Something has been locking up the openafs client in the past month or
so.  The cache will show as more and more full in "df" and then at some
point, AFS stops answering, and any attempt to do a directory listing or
to access a file results in a zombie process.

The zombie processes mount up fast, the load on the machine skyrockets,
and the only solution seems to be to reboot.

What could cause that lockup? It's usually only on one host at a time,
and seems like it will "move" from host to host, even returning to the
same host in the same day after reboot once in awhile.

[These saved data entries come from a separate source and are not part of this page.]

Simulation summary

URhGe (uranium rhodium germanide) in P-62m, temperature: 1200 by PET-OMat -> max(αa, αb, αc) − min(αa, αb, αc) for 300–1200 K (MD, universal ML potential) 1.4 ppm/K
La2InSn2 in P4/mbm, temperature: 1200 by PET-MAD -> max(αa, αb, αc) − min(αa, αb, αc) for 300–1200 K (MD, universal ML potential) 31.7 ppm/K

Simulation summary

formula	space group	theory	result
Li1 Pt1 Tl1 Zr1	F-43m, no. 216	r2SCAN+rVV10	crystal density 11.88 g/cm^3; E_coh per atom 4.67 eV per atom
Cl6 N1 Na3	P-1, no. 2	r2SCAN	total magnetic moment per atom 0.0 μ_B/atom
Ce2 Ni2 Zn1	Immm, no. 71	r2SCAN	ΔEf -0.3 eV per atom
Lu3FeIr5	Imma	LDA	total magnetic moment per atom 0.0 μ_B/atom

Calculated properties

rock-salt NaF [Fm-3m] by RPBE → volume 14.2 Å3/atom; vs expt.: volume 12.49 Å³/atom (341 K, diffraction)
HfTiSiGe [#47] by PET-OMat-S (machine-learned potential) → volume 17.0 Å3/atom
CoPtAl$_2$ [#4] by DFT (PBEsol) → volume 13.2 Å3/atom
SrCaCu$_3$O$_5$ [#44] by RPBE → volume 12.7 Å3/atom
α-MgH$_2$ by DFT (PBE) → volume 10.2 Å3/atom; vs expt.: volume 10.27 Å³/atom (diffraction)
Cd2Zn4S3TeSe2 [Cm] by Stillinger-Weber (force field) → volume 23.8 Å3/atom
HfGeSn4N8 [Pm] by PET-OMat-S (machine-learned potential) → volume 16.3 Å3/atom
SnGeSi$_2$O$_8$ [#1] by DFT (PBE) → volume 20.5 Å3/atom
ScGaO$_3$ [#161] by DFT-LDA → volume 10.4 Å3/atom
FeB-type TiSi by DFT (PBEsol) → volume 14.5 Å3/atom
Cd$_3$Hg$_3$SeS$_2$Te$_3$ [#8] by r2SCAN+D4 → volume 30.7 Å3/atom
La$_3$YAl$_4$O$_{12}$ [#229] by SevenNet-0+D3(BJ) (machine-learned potential) → volume 10.6 Å3/atom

I doubled the cache size on these hosts, and it seemed to slow things
down, but we had another lockup today after a restart of all the clients
on Sunday during a hardware upgrade on the SAN, so no host had been
running more than 3 days.

To me, it feels like maybe someone is forcing a huge file through and
running the machine out of cache. Though if that's so, I wonder why it
only just started happening after all these years. If nothing else, it
seems like something new is going on with the user end that's causing it.

Any help would be appreciated, anything from a fix by limiting something
in the openafs client or the cache or ideas as to what someone could be
doing. Because at this point, it's like a denial of service attack
that's making lots of problems for us.

Thank you,

Chris